The state's largest business lobbying group says the possibility of rolling electricity blackouts is causing alarm among Wisconsin's manufacturers.
Scott Manley, vice president of government relations for business lobbying group Wisconsin Manufacturers & Commerce, said his organization has been asked repeatedly by members how potential energy shortages could interfere with business.
Earlier this month, the Midcontinent Independent System Operator also known as MISO, which oversees the electricity grid across Wisconsin and all or part of 14 other states and the Canadian province of Manitoba, released a study forecasting the area it covers could see electricity shortages in summer 2023.

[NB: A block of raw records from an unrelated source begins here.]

First-principles data

Formula  Symmetry  System  Theory  Remark  Result  expt.
Na3Sr2WO6  #12  -  r2SCAN+U  -  total magnetic moment per atom 0.00 μB per atom  -
Rb2GdDyO4  #164  -  r2SCAN shifted to the HSE06 gap  -  n_⊥c (λ = 589 nm) 1.90; n_c(589 nm) 1.83  -
ZrSiAs  #129  -  r2SCAN  -  As-site V_zz 7.55 ×10²¹ V/m²; η of the EFG at As 0.00; magnitude of C_Q(As) 56.8 MHz; maximum arsenic nuclear quadrupole resonance (NQR) frequency 28.4 MHz  -
Mn2PtGe  #123  -  r2SCAN  -  modulus of rigidity 56.6 GPa; tensile modulus 148 GPa; Poisson's ratio ν 0.31; ρ 10.6 g/cc; inverse volume compressibility 130 GPa; universal anisotropy index A^U 0.25  -
Sn3AsSe6  P21/m  119Sn Mössbauer spectrum  r2SCAN+rVV10  -  ⟨δ⟩ relative to CaSnO3 or SnO2 2.53 mm/s  -
Ra2UF8  #12  -  r2SCAN+U shifted to the HSE06 gap  -  threshold energy for direct absorption of 1 per micrometer 4.72 eV; theoretical excess of the optical onset over the energy gap 1.11 eV; threshold energy for direct absorption of 10 per micrometer 7.12 eV; α_direct at λ = 589 nm 0.00 per μm; limiting efficiency of a 0.5-micrometre-thick solar cell based on the direct absorption spectrum 0.0 %  -
ScHfZr2  R3m  -  r2SCAN  -  plasma frequency 3.75 eV; rms band velocity at the Fermi level 3.46 ×10⁵ m/s; product of resistivity and mean free path 12.8 ×10⁻¹⁶ Ω m²; plasma frequency along the direction where it is lowest 2.54 eV; maximum Drude plasma frequency 4.22 eV; ρλ product along the best axis 10.3 ×10⁻¹⁶ Ω m²  -
BaMnSnS4  #43  -  r2SCAN+rVV10  -  E_hull 7 meV atom⁻¹; E_coh 4.35 eV/atom; ρ 3.85 g/cc; ΔE_f with SOC -1.286 eV/atom  density = 3.828 g/cm³ (orthorhombic, single crystal, X-ray density)
Ca2Ir4SnGe3  #115  -  r2SCAN  -  Ca-site V_zz 1.03 ×10²¹ V/m²; η of the EFG at Ca 0.17; magnitude of C_Q(Ca) 1.01 MHz; maximum calcium nuclear quadrupole resonance (NQR) frequency 0.217 MHz; Sn-site V_zz -12.0 ×10²¹ V/m²; η of the EFG at Sn 0.00  -
AgCm2Cl8  #12  -  r2SCAN+rVV10  -  magnitude of the Ag spin magnetic moment with spin-orbit coupling 0.34 μ_B; absolute local spin moment on curium including SOC 6.53 μ_B; total spin magnetic moment with spin-orbit coupling 12.68 μB per formula unit  -
BaCaVO(PO4)2  #14  -  r2SCAN+U  -  bulk elastic modulus 86 GPa  -
ordered Cr3Ga0.5Al0.5  #200  -  HSE06  -  theoretical electronic band gap 0.00 eV  -
InPF6  R-3m  -  r2SCAN  -  splitting of the top two valence bands 2.19 eV  -
CaCu5-type ThNi5  -  -  r2SCAN  -  partial DOS of Th 6d states at E_F per eV and Th atom 0.39; partial DOS of Th 5f states at E_F per eV and Th atom 0.13; partial DOS of Ni 3d states at E_F per eV and Ni atom 0.70  -
C5H4CuO4  #92  -  r2SCAN+rVV10  -  E_form -0.55 eV/atom  -
SrAuZn2Sn  #107  -  r2SCAN  -  Sr-site V_zz 3.31 ×10²¹ V/m²; η of the EFG at Sr 0.00; magnitude of C_Q(Sr) 24.4 MHz; maximum strontium nuclear quadrupole resonance (NQR) frequency 4.06 MHz; Zn-site V_zz -0.79 ×10²¹ V/m²; η of the EFG at Zn 0.72  -
Nb2Co2Pd  P4/mbm  -  r2SCAN  -  wavelength of the reflectance dip 560 nm; reflectance R(λ_dip) 54 %  -
Cr2Se3S  P3m1  -  r2SCAN+rVV10  -  hole eff. mass (ab plane) 2.0 m₀; m_h* along c 8.8 m₀  -
LiBa2Si3  #70  -  r2SCAN  -  stiffness coefficient c44 28.0 GPa; stiffness coefficient c55 28.7 GPa; stiffness coefficient c66 37.8 GPa  -
Cr3Ti2O12  #60  -  r2SCAN+U  -  total magnetic moment per atom 0.00 μB per atom  -
CuF3  #167  -  r2SCAN  -  per-atom electron population of the occupied Cu(3d) states 8.7; centre of gravity of the occupied Cu 3d states with respect to the top of the valence band -3.07 eV; per-atom electron population of the occupied F(2p) states 5.6; centre of gravity of the occupied F 2p states with respect to the top of the valence band -1.99 eV  -
Y2GeRuO8  #5  -  r2SCAN  -  magnitude of C_Q(Ru) 150 MHz; maximum ruthenium nuclear quadrupole resonance (NQR) frequency 44.7 MHz  -
Ba2Ga7Si  #115  -  r2SCAN  metallic, and in good metals electrons carry most of the heat  Pugh's ratio B/G 1.53; speed of longitudinal sound waves 4.19 km/s; S-wave velocity V_S 2.48 km/s; average speed of sound 2.75 km/s; Θ_D 291 K; minimum lattice thermal conductivity κ_min 0.64 W/mK  -
C6H4N6  #14  -  r2SCAN+rVV10  -  minimum C–H interatomic distance 1.08 Å; closest N–N contact distance 1.13 Å; closest C–C contact distance 1.39 Å  -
Computed values

| Formula | Symmetry | Case | measured | Functional | Remark | Result |
|---|---|---|---|---|---|---|
| MnFe4Pt2Ni3 | Pm | +1% uniaxial strain along [010] | - | vdW-DF-cx | - | total magnetic moment per atom 1.72 μB per atom |
| α-germanium(II) telluride | R3m | +1.5% uniaxial strain along [11-20], other dimensions held | unstrained GeTe (rhombohedral ferroelectric, R3m): highest zone-centre phonon = 127 cm⁻¹ (Raman scattering) | PET-MAD-S 1.6 (machine-learned potential) | without LO-TO splitting | highest Γ-point phonon frequency 148 cm⁻¹ |
| ordered Sc0.6Al0.4N | Immm | - | - | r²SCAN | - | direction-averaged hole mass mh (harmonic mean) 0.416 m0 |
| ordered HfS0.5Se1.5 | P3m1 | - | HfS0.5Se1.5 (alloy, P-3m1): band gap = 1.35 eV (300 K, optical absorption edge) | GW (G0W0 from PBE) | - | computed direct gap Eg,dir 2.098 eV |
| CrZrHfN3 | I4mm | - | - | BLYP | - | total magnetic moment per atom 0.46 μB per atom |
| LuS | F-43m | - | LuS (Fm-3m): formation enthalpy = -416.6 kJ/mol (powder, 298 K, Knudsen effusion mass spectrometry with Gibbs-Duhem integration) | PBE+D3 | - | E_f -1.60 eV atom⁻¹ |
| silicon(IV) oxide | Pna21 | - | - | PW91 | doubtful | direction-averaged hole mass mh (harmonic mean) 2.232 m0 |
| Sr2NF | R-3m | - | - | PBE | doubtful | direction-averaged hole mass mh (harmonic mean) 2.791 m0 |
| ZrWN2 | Imm2 | - | - | PBE | - | volume 11.2 Å³/atom |
| Pt6Ge2Si | P-62m | +2% uniaxial strain along [1-100] | - | LDA | - | volume 14.7 Å³/atom |
| LiPtCu | Imma | - | - | PBEsol | - | wavenumber of the lowest-lying optical phonon at the Brillouin zone centre (negative if imaginary) 34.49 cm⁻¹ |
| zinc-blende gallium monoarsenide | F-43m | +1.5% biaxial strain in the (110) plane, other dimensions held | - | LDA | - | E_strain 5.416 meV atom⁻¹; direction-averaged in-plane stress σip (positive for tension) 2.530 GPa |
| Fe3PtNi8 | Pmmm | -3% biaxial strain in the (001) plane | - | EAM (force field) | - | volume 11.0 Å³/atom |
| LaTiAl2O6 | I-42m | at 1.5 GPa | - | r²SCAN | - | volume 10.0 Å³/atom |
| TiWTa2 | C2/c | - | - | PBEsol | - | volume 16.7 Å³/atom |
| PbHgSeTe | P3m1 | - | - | r²SCAN | - | volume 38.0 Å³/atom |
| zinc-blende ZnS | - | -1% uniaxial strain along [111] | unstrained ZnS (F-43m): volume = 20.51 Å³/atom (diffraction) | LDA | - | volume 18.5 Å³/atom |
| zinc silicon nitride | R3m | -1.6% biaxial strain in the (0001) plane | - | PBEsol | without LO-TO splitting | highest Γ-point phonon frequency 1019 cm⁻¹ |
| Ta3Ru2Rh2Co5 | Pmm2 | - | - | PBE | - | longest center-to-vertex distance in the Rh coordination polyhedron 2.701 Å |
| ScInGa2O6 | R3 | R3 order with 50% unlike pairs | - | LDA | doubtful: it includes the strain energy of another functional's geometry | E_f -2.50 eV atom⁻¹ |
| ZrMoS4 | P-6m2 | - | - | PBE+D3(BJ) | - | C44 8.23 GPa; Poisson's ratio (Voigt–Reuss–Hill average) 0.302 |
| tungsten(IV) telluride | - | freestanding sheet, +0.8% biaxial strain in its plane | - | PBEsol | - | E_strain 1.439 meV atom⁻¹; mean in-plane stress (σxx + σyy)/2 (negative in compression) 0.858 N/m |
| ordered MoSe1.75S0.25 | - | freestanding sheet | - | MS2 | - | computed energy gap 1.58 eV |
| Na2YSe2F | Cmmm | - | - | SevenNet-0 (machine-learned potential) | - | E_f -1.90 eV atom⁻¹ |
| tetragonal indium(II) telluride | I4/mcm | - | InTe (Fm-3m): volume = 29.22 Å³/atom (diffraction) | r²SCAN | - | volume 33.3 Å³/atom |
| KAg2PS4 | I-42m | +3% biaxial strain in the (100) plane, other dimensions held | - | GLLB-SC | - | average electron effective mass 0.26 m0 |
| Pb3HfNb2O9 | Cmmm | +1.2% biaxial strain in the (001) plane | - | PBEsol | doubtful | E_strain 4.314 meV atom⁻¹ |
| FeAl2F9 | P-3m1 | -2% biaxial strain in the (0001) plane | - | LDA | - | total magnetic moment per atom 0.42 μB per atom |
| BeY3PS4 | P-43m | -1.5% biaxial strain in the (001) plane | - | PBE | - | density 3.613 g/cc; average nearest-neighbor distance 2.370 Å; shortest S–X distance (X in the first shell) 2.049 Å; longest center-to-vertex distance in the S coordination polyhedron 2.049 Å; (001) out-of-plane strain 1.750 % |
| ordered Cd0.875Hg0.125S | Cm | +2% biaxial strain in the (010) plane, other dimensions held | - | CHGNet 0.3.0+D3(BJ) (machine-learned potential) | - | E_strain 7.248 meV atom⁻¹; direction-averaged in-plane stress σip (positive for tension) 2.211 GPa |
| CuGa5Se8 | P-42m | - | - | LDA | - | volume 22.7 Å³/atom |
| Bi3GaSe3Te3 | - | freestanding sheet, on the lattice of Bi3SbSe3Te3 | - | WC | - | electron affinity (EA) 4.95 eV |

When C26H26Br2N2Te3 (P-1) is calculated with HISS+SOC, the calculated band gap E_g is 1.4 eV.
We ran DFT-HSE06 on NbRh2Co (P4/mmm) and found that its electronic DOS in a window of about ±0.2 eV centered on the Fermi energy is 0.370 states/eV per atom, its mean Fermi speed is 5.857 10⁵ m/s, its VRH shear modulus G is 161.2 GPa, its VRH-averaged elastic modulus E is 404.9 GPa, its C11 is 435.8 GPa and its C12 is 186.0 GPa.
We ran DFT (LDA) on tetragonal PdRhFe (P4/nmm) and found that its electronic DOS in a window of about ±0.2 eV centered on the Fermi energy is 1.154 states/eV per atom, its degree of spin polarisation around E_F is 5.10 %, its max. atomic spin moment m_s is 2.584 μB, its spin-orbit-induced magnetic anisotropy energy (positive for an easy axis) is 0.030 meV atom⁻¹, its volumetric magnetocrystalline anisotropy K_mc (positive for easy axis, negative for easy plane) is 0.358 MJ/m³ and its orbital magnetic moment μ_L of the most magnetic species is 0.082 μB.
We ran PBE0 on In5As3S3 (Pmm2) (+1.2% biaxial strain in the (010) plane) and found that its calculated band gap E_g is 1.6 eV.
When monoclinic PtVS2Se2 (Pm) is calculated with rev-vdW-DF2, the V-site bond length averaged over the 6 nearest neighbours is 2.481 Å.
We ran DFT-r2SCAN on monoclinic Ga3In2N5 (Cm) and found that its m_e* is 0.10 mₑ.
We ran DFT-PBEsol on monoclinic Al5Ga3PAs7 (Pm) and found that its formation energy from the elements is -0.4 eV per atom.
We ran HSE06+D3(BJ) on rhombohedral WS2 (R-3m) and found that its formation energy from the elements is -0.7 eV per atom. Measurements on WS2 (hexagonal, P63/mmc) find a formation enthalpy of -259.4 kJ/mol (298 K).
We ran SOGGA on Pb4SnS5 (R-3m) and found that its formation energy from the elements is -0.5 eV per atom.
We ran DFT-HSE06 on cubic AuW3 (Pm-3n) (-1.6% uniaxial strain along [111]) and found that its uniaxial tensile stress (negative in compression) is 1.114 GPa.
When monoclinic Nb2Zr2Ge3 (C2/m) is calculated with PET-OMat-S (machine-learned potential), the formation energy from the elements is -0.4 eV per atom.
When NbRhCu4 (F-43m) is calculated with DFT-HSE06, the electronic DOS in a window of about ±0.2 eV centered on the Fermi energy is 0.113 states/eV per atom.
When orthorhombic-I HfO2 is calculated with DFT-HSE06, the calculated band gap E_g is 6.0 eV. Measurements on HfO2 (amorphous) find a band gap of 5.7 eV (electron energy loss spectroscopy).
When hexagonal LiKRbP (P63mc) is calculated with PET-OMat-S (machine-learned potential) (remark: doubtful: it relaxed to a cell whose proportions differ from the given one's by over 8%; without LO-TO splitting), the ω_max(Γ) is 294 cm^-1.
When SrPtGa6 (P4/mmm) is calculated with DFT-r2SCAN, the formation energy from the elements is -0.6 eV per atom.
We ran LAK on cubic BiScPb2O6 (Fm-3m) and found that its volume per atom is 15 Å³/atom.
We ran DFT-PBEsol on monoclinic Zn2Pb4S3Se3 (C2/m) and found that its volume per atom is 24 Å³/atom.
When orthorhombic Ni2PtCoSi5 (Imm2) (+3% biaxial strain in the (001) plane) is calculated with DFT-r2SCAN, the volume per atom is 14 Å³/atom.
We ran DFT-r2SCAN on cubic YSe (Pm-3m) and found that its electronic DOS in a window of about ±0.2 eV centered on the Fermi energy is 0.938 states/eV per atom and its mean Fermi speed is 3.908 10⁵ m/s.
We ran DFT-r2SCAN on a 2D slab of AlScCl6 (+1.5% biaxial strain in its plane) (remark: doubtful) and found that its directional harmonic mean hole mass ⟨1/m_h*⟩⁻¹ is 1.624 mₑ.
We ran MACE-MPA-0 (machine-learned potential) on Ag5SbS4 (C2/m) (+1% uniaxial strain along [100]) and found that its volume per atom is 21 Å³/atom. In the lab, unstrained Ag5SbS4 (Cmc21) shows a volume of 20.87 Å³/atom (diffraction).
When Ba3SSe2 (P-3m1) (+2% biaxial strain in the (11-20) plane, other dimensions held) is calculated with GW (G0W0 from r²SCAN), the calculated direct gap E_g,dir is 3.708 eV.
We ran DFT-PBEsol on orthorhombic TaScO4 (Cmmm) (+1% uniaxial strain along [010]) and found that its unit-cell edge length a is 6.661 Å, its b-axis length is 6.920 Å, its c-axis length is 3.104 Å, its crystal density is 6.729 g cm⁻³, its average nearest-neighbor distance ⟨d_NN⟩ is 1.998 Å and its minimum distance from Sc to its nearest neighbors is 2.070 Å.
We ran OFR2 on tetragonal ZrLi4S4 (I-42m) and found that its formation energy from the elements is -1.4 eV per atom.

That report came on the heels of another report that warned of potential rolling blackouts this summer
Based on this, as well as global supply chain and economic challenges, We Energies and Alliant Energy have postponed closing coal plants in Oak Creek, Sheboygan and Portage by 12 to 18 months.
WMC held a webinar Tuesday, that featured state Public Service Commission member Ellen Nowak regarding the situation. Nowak was appointed to the PSC in 2011 by former Gov. Scott Walker.
Nowak, the only Republican on the PSC, said recent energy reports are a reality check about how the grid actually works. But she downplayed the risks.
"I'm not hitting the panic button, but it is a wake-up call, perhaps what the political rhetoric would like to be and where the reality really does lie," Nowak said.
Nowak said there would have to be many variables to happen for the rolling blackouts to hit Wisconsin.
The MISO region is projected to have 43% renewable energy by 2040.
Nowak said no one wants to abandon renewables, but "political rhetoric and platitudes" don't match up with how the energy grid works.
"Now is a good time to think not just about plan A, but also plan B and C," Nowak said. "This is not just planning now and the future, it's walking with 70,000 flaming, burning, spinning plates and trying to keep them in the air all at the same time and hoping none of them fall."
In April, Gov. Tony Evers released his Clean Energy Proposal. It includes a goal to reach 100% carbon-free electricity by 2050.
Manley has been outspoken about his opposition to the plan.